TASK ITEM:
Do these statements agree with the thread below about running Cockroach on minikube? Answer yes or no for each and quote the words of the thread that decide it. 1. The logs show commits and small updates taking 30s or more. 2. Jesse Ezell says the aim is to test CRDB's performance. 3. Scaling the statefulset down to 1 replica ran without errors.

DOCUMENT PASSAGE:
Hey @jezell, those logs indicate that the node is struggling, and is running out of either CPU or Disk IO. For example, it shows commits and small updates taking 30s+. It’s likely getting to a point where it’s unresponsive and can’t catch up. Given that you’re running on minikube, you might have better results by scaling out beyond a single machine. You’d never run multiple nodes on a single machine in production, so it’s not really a good way to test CRDB’s performance. We have a tutorial on deploying a single cluster using kubernetes here.


(Jesse Ezell) #10

I’m not really trying to test the performance, just to have it integrated into a local development environment in a stable way. Would it be better to have a single node CRDB cluster for local development to reduce the resources (if so, is there a sample config / guide for that somewhere?). Would it be safe to increase the readiness / liveness check timeouts a bit so it doesn’t just keep getting recycled?

Cockroach seems to restart quite frequently on minikube even when it’s not really under any load. Maybe the defaults aren’t ideal for a local development cluster? It’s certainly possible that our setup is packed a bit tight and that’s causing trouble, but we’ve been using this setup successfully for years with other databases, so ideally we wouldn’t have to throw out our local environments just to put in Cockroach.


(Jesse Ezell) #11

Attempting to scale down cluster seems to break the cluster… is scaling down the replicaset supported?

kubectl scale statefulset --replicas=2

waited for scale and then scaling down to 1 with

kubectl scale statefulset --replicas=1

Resulted in endless stream of errors from the remaining pod:

W181001 22:59:35.602072 279777 vendor/google.golang.org/grpc/clientconn.go:830 Failed to dial cockroachdb-2.cockroachdb.default.svc.cluster.local:26257: context canceled; please retry.

DATASET ENTRIES:
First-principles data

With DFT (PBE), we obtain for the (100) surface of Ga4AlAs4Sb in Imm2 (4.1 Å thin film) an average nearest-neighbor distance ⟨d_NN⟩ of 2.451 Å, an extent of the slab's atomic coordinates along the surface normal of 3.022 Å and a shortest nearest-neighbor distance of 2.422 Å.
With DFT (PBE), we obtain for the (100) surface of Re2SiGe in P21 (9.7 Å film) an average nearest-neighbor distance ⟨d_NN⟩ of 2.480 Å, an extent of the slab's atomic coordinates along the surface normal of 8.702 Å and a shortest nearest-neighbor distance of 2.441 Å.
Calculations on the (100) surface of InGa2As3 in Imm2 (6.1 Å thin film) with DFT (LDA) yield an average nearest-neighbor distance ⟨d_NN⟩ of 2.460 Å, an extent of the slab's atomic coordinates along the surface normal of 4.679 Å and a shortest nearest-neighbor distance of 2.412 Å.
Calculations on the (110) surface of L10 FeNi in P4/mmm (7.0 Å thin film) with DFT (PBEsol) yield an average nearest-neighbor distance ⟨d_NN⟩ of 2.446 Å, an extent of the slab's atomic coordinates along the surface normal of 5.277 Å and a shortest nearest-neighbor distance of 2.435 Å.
--
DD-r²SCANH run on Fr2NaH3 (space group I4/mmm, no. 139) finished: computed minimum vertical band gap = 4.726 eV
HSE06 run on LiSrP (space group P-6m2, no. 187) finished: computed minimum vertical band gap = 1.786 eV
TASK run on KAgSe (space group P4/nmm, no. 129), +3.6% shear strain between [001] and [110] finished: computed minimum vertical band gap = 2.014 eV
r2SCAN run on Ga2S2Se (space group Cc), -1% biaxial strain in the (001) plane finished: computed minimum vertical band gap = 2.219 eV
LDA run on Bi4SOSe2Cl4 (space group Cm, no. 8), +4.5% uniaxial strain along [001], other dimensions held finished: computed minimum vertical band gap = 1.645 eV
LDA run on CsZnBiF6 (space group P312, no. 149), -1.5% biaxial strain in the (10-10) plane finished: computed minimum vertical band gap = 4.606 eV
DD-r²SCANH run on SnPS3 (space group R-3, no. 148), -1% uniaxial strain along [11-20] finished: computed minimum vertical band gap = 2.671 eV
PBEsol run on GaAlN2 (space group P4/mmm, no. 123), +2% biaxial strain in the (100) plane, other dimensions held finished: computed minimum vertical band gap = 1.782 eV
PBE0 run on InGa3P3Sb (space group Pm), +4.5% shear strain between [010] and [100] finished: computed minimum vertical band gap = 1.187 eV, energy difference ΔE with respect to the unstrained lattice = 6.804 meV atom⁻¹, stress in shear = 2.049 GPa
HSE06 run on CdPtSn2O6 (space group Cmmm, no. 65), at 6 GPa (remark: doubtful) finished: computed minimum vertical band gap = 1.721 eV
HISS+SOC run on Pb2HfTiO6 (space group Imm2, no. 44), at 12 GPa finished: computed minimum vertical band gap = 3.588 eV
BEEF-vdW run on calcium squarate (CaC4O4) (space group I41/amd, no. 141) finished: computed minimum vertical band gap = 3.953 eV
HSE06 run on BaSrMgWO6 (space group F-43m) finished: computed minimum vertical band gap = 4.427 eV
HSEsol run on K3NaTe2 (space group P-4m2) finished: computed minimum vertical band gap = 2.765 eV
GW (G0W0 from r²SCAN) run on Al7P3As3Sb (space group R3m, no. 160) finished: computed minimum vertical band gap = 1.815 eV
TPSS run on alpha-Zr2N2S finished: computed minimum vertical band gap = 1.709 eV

OUTPUT:
1. Yes: "it shows commits and small updates taking 30s+."
2. No: "I’m not really trying to test the performance"
3. No: "Resulted in endless stream of errors from the remaining pod"